Responsible for one of the most classic trance tracks of all time in 'Sun' from 2000, Slusnik Luna are a Finnish production trio consisting of Niko Nyman, Nicklas Renqvist and Petri Alanko. Recently updating 'Sun' with their uplifting 'Sun 2011' mix, the Finnish trio find themselves back in the spotlight thanks to the current release on Anjunabeats - with remixes coming from 4 Strings, Joonas Hahmo, Gemix, Heikki L and DJ Orion & J Shore. We found some time to interview the Slusnik Luna guys and get a rare window into the story and plans of these trance legends.
First of all, can you tell us a little a bit about Slusnik Luna and how you guys all came together? Were you friends from way back…?
Niko: All of us three actually met around the same time, ‘93-’94. I was working in the studio of Petri’s then band-mate. Nicke visited the studio in 93, and our paths crossed again at the start of ‘94, when we ended up collaborating on the game score for Super Stardust on Amiga32. We had a lot of fun, and decided to start making music together, and after an unfortunate incident involving Russian Coca-Cola Eurochart and DAT mishaps, we started calling our collaboration Slusnik Luna… So we kind of got to know each other through music, and have been very close friends ever since.
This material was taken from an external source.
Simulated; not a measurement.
{"material": "amorphous Hf₄₇La₃₂Zr₂₁ oxide", "family": "amorphous high-κ oxides", "design": {"base": "Hf", "second": "La", "second_percent": 32, "third": "Zr", "third_percent": 21, "fourth": null, "fourth_percent": 0, "nitrogen": 0}, "nominal_atomic_percent": {"Hf": 16.55, "La": 11.27, "O": 64.79, "Zr": 7.39}, "method": "One cell of this glass, which learned potentials quenched from the melt and DFT then relaxed. One cell's values scatter about the glass's. Springs kept the hot anions from pairing. So fast a quench leaves more disorder than a real glass has, and the composition may really crystallise or unmix. VASP then calculated the cells in r²SCAN+rVV10 at one k-point, without spin. A cell counts as relaxed if no force is over 0.15 eV/Å. A learned potential proposes how the ions follow a strain or a field, and directions in which it slides are pinned. That can leave one cell's modulus a fifth too high. The moduli are Voigt's averages, an upper bound. Neighbours are counted within 1.32 times the cation's usual distance to its three nearest anions, and their means are over the cations. The mean bond length averages each kind of bond's median. The formation energy is from the elements' crystals and molecules, whose runs had their own cutoff and k-meshes, with no correction. The electrons' responses are plain r²SCAN's. The spectrum is of independent electrons on a finer mesh, with the empty bands raised by HSE06's shift. Tauc's line is fitted where α is 30,000 to 200,000 per cm, and no gap is given where it ends well below the cells' lowest transitions. The index is at 633 nm, from ε∞ in a finite field, with that spectrum's dispersion.", "check_against_measurements": {"summary": "Against measurements on dense films and bulk glasses of oxides and oxynitrides, this method's mean error, and its root-mean-square error in a change, were: density 1% low and 5% (45 cases); Young's modulus 18% low and 21% (29 cases); index 1% high and 3% (34 cases); dielectric constant κ 3% low and 37% (76 cases); Tauc gap 13% low and 23% (31 cases, and 1 with no value). Over amorphous materials of all sorts, they were 1% high and 2% for 50 bond lengths, and 1% high and 13% for 53 coordination numbers. No formation energy or thermal conductivity was compared.", "properties": {"density": {"bar": "met", "least_change_taken_as_resolved": "12%"}, "Young's modulus": {"bar": "missed, with an error in a change of 21% (23% among films), against a bar of 11% and 64% for predicting no change", "least_change_taken_as_resolved": "26%"}, "refractive index": {"bar": "missed, with an error in a change of 4.1% among films, against a bar of 3.5% and 19% for predicting no change", "least_change_taken_as_resolved": "7%"}, "dielectric constant κ": {"bar": "missed, with an error in a change of 37% (45% among films), against a bar of 15% and 90% for predicting no change", "least_change_taken_as_resolved": "57%"}, "Tauc gap": {"bar": "missed, with an error in a change of 23%, against a bar of 9% and 39% for predicting no change", "least_change_taken_as_resolved": "26%"}, "mean bond length": {"bar": "missed, with an error in a change of 2.7% among films, against a bar of 2% and 22% for predicting no change", "least_change_taken_as_resolved": "4%"}, "mean coordination number": {"bar": "missed, with an error in a change of 13% (15% among films), against a bar of 10% and 69% for predicting no change", "least_change_taken_as_resolved": "17%"}}}, "known_limit": "In the comparison with measurements, five of nine films with much La or Zr had a calculated κ of 1.6 to 1.8 times the measured one, though two of LaLuO₃ had a third too little. So a rise in κ that comes from adding either may not be real.", "atoms_in_the_cell": {"Hf": 17, "La": 12, "O": 66, "Zr": 7}, "density_g_per_cm3": 7.625, "youngs_modulus_gpa": 132.468, "mean_coordination": 6.722, "mean_bond_length_angstrom": 2.267, "formation_energy_ev_per_atom": -3.763, "static_dielectric_constant": 22.719, "refractive_index": 2.102, "tauc_gap_ev": 5.278, "bulk_modulus_gpa": 119.195, "shear_modulus_gpa": 50.377, "electronic_dielectric_constant": 4.287, "hse06_gap_between_levels_at_gamma_ev": 5.221, "failures": [], "structure_from_the_learned_potential": {"cubic_cell_side_angstrom": 11.199, "positions_angstrom": {"Hf": [[5.396, 5.264, 10.7], [7.037, 7.036, 2.553], [7.964, 10.318, 6.223], [1.849, 5.522, 7.75], [2.465, 6.453, 10.678], [6.265, 2.168, 10.859], [8.074, 3.568, 2.266], [9.79, 7.739, 7.939], [8.041, 7.251, 10.653], [3.95, 0.689, 2.255], [4.722, 3.157, 7.626], [4.462, 5.589, 5.596], [6.226, 1.896, 5.172], [10.408, 5.702, 1.921], [1.606, 10.356, 3.621], [9.722, 1.58, 4.64], [0.708, 2.65, 2.645]], "La": [[5.553, 7.744, 7.943], [0.817, 9.648, 0.19], [7.408, 10.688, 2.534], [1.754, 8.683, 6.803], [10.681, 4.446, 9.877], [4.003, 11.07, 8.212], [10.274, 5.154, 5.476], [7.424, 10.498, 9.684], [4.627, 3.865, 2.608], [1.615, 2.235, 6.165], [2.134, 6.864, 2.766], [2.506, 2.32, 10.569]], "O": [[4.27, 6.518, 9.647], [3.092, 6.694, 6.625], [8.072, 1.616, 9.919], [0.692, 0.89, 4.023], [9.943, 10.887, 0.057], [6.735, 5.149, 3.032], [1.681, 11.193, 7.162], [0.504, 4.133, 7.307], [8.03, 1.129, 6.009], [8.069, 8.364, 8.948], [4.062, 9.303, 6.641], [10.882, 6.917, 3.6], [1.926, 4.667, 9.674], [0.218, 6.765, 6.986], [9.301, 4.779, 3.3], [3.117, 2.143, 8.408], [9.252, 8.746, 6.13], [9.928, 1.931, 2.448], [5.564, 5.228, 7.359], [5.462, 8.333, 2.763], [9.026, 11.068, 7.981], [11.067, 9.281, 8.494], [3.169, 4.188, 6.704], [7.676, 1.616, 1.176], [9.8, 6.666, 9.745], [6.987, 5.951, 9.516], [8.737, 6.764, 1.316], [8.744, 3.881, 8.97], [2.708, 2.345, 2.712], [1.547, 0.061, 9.886], [8.202, 8.448, 3.388], [10.59, 1.409, 6.643], [2.227, 10.913, 1.665], [0.873, 4.633, 2.464], [6.739, 2.776, 7.484], [6.141, 6.851, 0.649], [8.636, 6.292, 6.972], [9.22, 10.806, 4.23], [6.511, 9.985, 7.489], [6.403, 10.499, 4.752], [5.358, 3.716, 5.15], [9.511, 4.094, 0.768], [7.336, 9.032, 0.427], [3.068, 8.092, 0.676], [4.703, 1.425, 6.467], [3.585, 10.899, 4.009], [8.862, 3.615, 6.391], [1.779, 7.242, 9.018], [0.216, 9.324, 2.502], [5.092, 9.202, 9.816], [7.909, 2.411, 3.924], [0.712, 6.582, 0.648], [6.498, 3.949, 0.781], [3.558, 5.493, 3.832], [10.565, 1.896, 9.319], [5.472, 1.588, 3.324], [0.466, 9.545, 5.126], [5.25, 10.61, 1.33], [3.704, 5.168, 0.705], [0.488, 2.39, 0.566], [11.175, 3.14, 4.592], [5.504, 7.334, 5.394], [2.759, 8.538, 4.2], [5.185, 3.54, 9.65], [4.472, 2.026, 0.732], [5.515, 0.776, 9.666]], "Zr": [[9.711, 1.594, 0.213], [0.057, 0.102, 8.356], [4.714, 9.156, 4.694], [5.053, 8.758, 0.554], [10.103, 8.798, 4.099], [8.851, 2.051, 7.856], [7.568, 4.765, 7.652]]}}, "structure_relaxed_by_dft": {"cubic_cell_side_angstrom": 11.168, "positions_angstrom": {"Hf": [[5.377, 5.261, 10.668], [7.0, 7.024, 2.57], [7.96, 10.291, 6.207], [1.854, 5.508, 7.72], [2.453, 6.433, 10.647], [6.238, 2.179, 10.819], [8.03, 3.562, 2.264], [9.774, 7.697, 7.924], [8.023, 7.229, 10.63], [3.947, 0.688, 2.25], [4.706, 3.147, 7.586], [4.469, 5.575, 5.569], [6.218, 1.863, 5.15], [10.365, 5.687, 1.919], [1.601, 10.323, 3.606], [9.705, 1.582, 4.636], [0.71, 2.64, 2.633]], "La": [[5.564, 7.711, 7.912], [0.821, 9.605, 0.19], [7.403, 10.688, 2.523], [1.756, 8.654, 6.766], [10.68, 4.399, 9.854], [4.003, 11.031, 8.169], [10.26, 5.133, 5.458], [7.391, 10.467, 9.662], [4.592, 3.855, 2.592], [1.636, 2.207, 6.14], [2.118, 6.843, 2.748], [2.505, 2.278, 10.536]], "O": [[4.256, 6.522, 9.622], [3.12, 6.682, 6.618], [8.035, 1.614, 9.891], [0.687, 0.89, 4.01], [9.9, 10.848, 0.064], [6.698, 5.133, 3.036], [1.686, 11.14, 7.133], [0.5, 4.112, 7.292], [8.017, 1.131, 6.003], [8.054, 8.335, 8.92], [4.07, 9.26, 6.612], [10.852, 6.891, 3.597], [1.935, 4.651, 9.644], [0.23, 6.742, 6.952], [9.259, 4.76, 3.304], [3.081, 2.155, 8.359], [9.229, 8.71, 6.12], [9.908, 1.898, 2.435], [5.545, 5.209, 7.342], [5.418, 8.318, 2.753], [9.008, 11.024, 7.957], [11.043, 9.243, 8.473], [3.155, 4.179, 6.657], [7.652, 1.624, 1.17], [9.782, 6.635, 9.728], [6.969, 5.922, 9.494], [8.701, 6.756, 1.333], [8.721, 3.87, 8.95], [2.701, 2.342, 2.719], [1.546, 0.062, 9.854], [8.164, 8.439, 3.394], [10.574, 1.394, 6.629], [2.214, 10.909, 1.65], [0.862, 4.626, 2.481], [6.723, 2.754, 7.472], [6.127, 6.84, 0.657], [8.613, 6.27, 6.942], [9.194, 10.773, 4.235], [6.498, 9.964, 7.467], [6.376, 10.511, 4.742], [5.352, 3.694, 5.158], [9.465, 4.084, 0.774], [7.318, 9.018, 0.43], [3.036, 8.086, 0.68], [4.678, 1.414, 6.444], [3.574, 10.883, 4.005], [8.837, 3.589, 6.361], [1.771, 7.227, 8.984], [0.215, 9.285, 2.488], [5.075, 9.187, 9.783], [7.888, 2.377, 3.907], [0.693, 6.545, 0.637], [6.463, 3.951, 0.783], [3.537, 5.489, 3.823], [10.531, 1.885, 9.301], [5.467, 1.598, 3.294], [0.453, 9.536, 5.109], [5.239, 10.589, 1.322], [3.683, 5.175, 0.713], [0.482, 2.426, 0.543], [11.15, 3.129, 4.575], [5.531, 7.309, 5.357], [2.736, 8.529, 4.2], [5.165, 3.539, 9.613], [4.454, 2.035, 0.737], [5.465, 0.783, 9.655]], "Zr": [[9.675, 1.588, 0.225], [0.054, 0.092, 8.327], [4.703, 9.136, 4.671], [5.033, 8.736, 0.551], [10.069, 8.767, 4.096], [8.83, 2.043, 7.836], [7.55, 4.741, 7.623]]}}, "run_times": ["melt and quench on the learned potential PET-MAD-S 1.6 (with VASP's single points, to correct its pressure), 6 runs (97 to 102 atoms): 8,761 to 9,878 s each on 4 vCPUs (AMD EPYC).", "r²SCAN+rVV10 relaxation in VASP, 6 runs (97 to 102 atoms): 605 to 1,411 s each on 16 vCPUs (AMD EPYC, Intel Xeon).", "r²SCAN response to a field in VASP, 4 runs (97 to 102 atoms): 1,851 to 4,031 s each on 16 vCPUs (AMD EPYC, Intel Xeon).", "r²SCAN+rVV10 force constants in VASP, 4 runs (97 to 102 atoms): 810 to 1,510 s each on 16 vCPUs (AMD EPYC, Intel Xeon).", "r²SCAN+rVV10 elastic constants in VASP, 6 runs (97 to 102 atoms): 799 to 3,942 s each on 16 vCPUs (AMD EPYC, Intel Xeon).", "HSE06 levels in VASP, 4 runs (97 to 102 atoms): 253 to 614 s each on 16 vCPUs (AMD EPYC, Intel Xeon).", "r²SCAN optical spectrum in VASP, 4 runs (97 to 102 atoms): 881 to 1,941 s each on 16 vCPUs (AMD EPYC, Intel Xeon)."]}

Petri: Yeah, Niko and Nicke had been doing their lovely Slusnik stuff for quite a while - and then one day in the 2000- something I was dragged in the studio for programming and arranging, production, whatnot. We’ve known each other since nineties, but we never got to working together as a trio before Slusnik. Friends? Definitely, yes.
The original ‘Sun’ is often remembered as one of the most legendary trance tracks of all time – and even hit top 40 in the UK. When you first created it, did you have any idea that the track would go on to achieve such success?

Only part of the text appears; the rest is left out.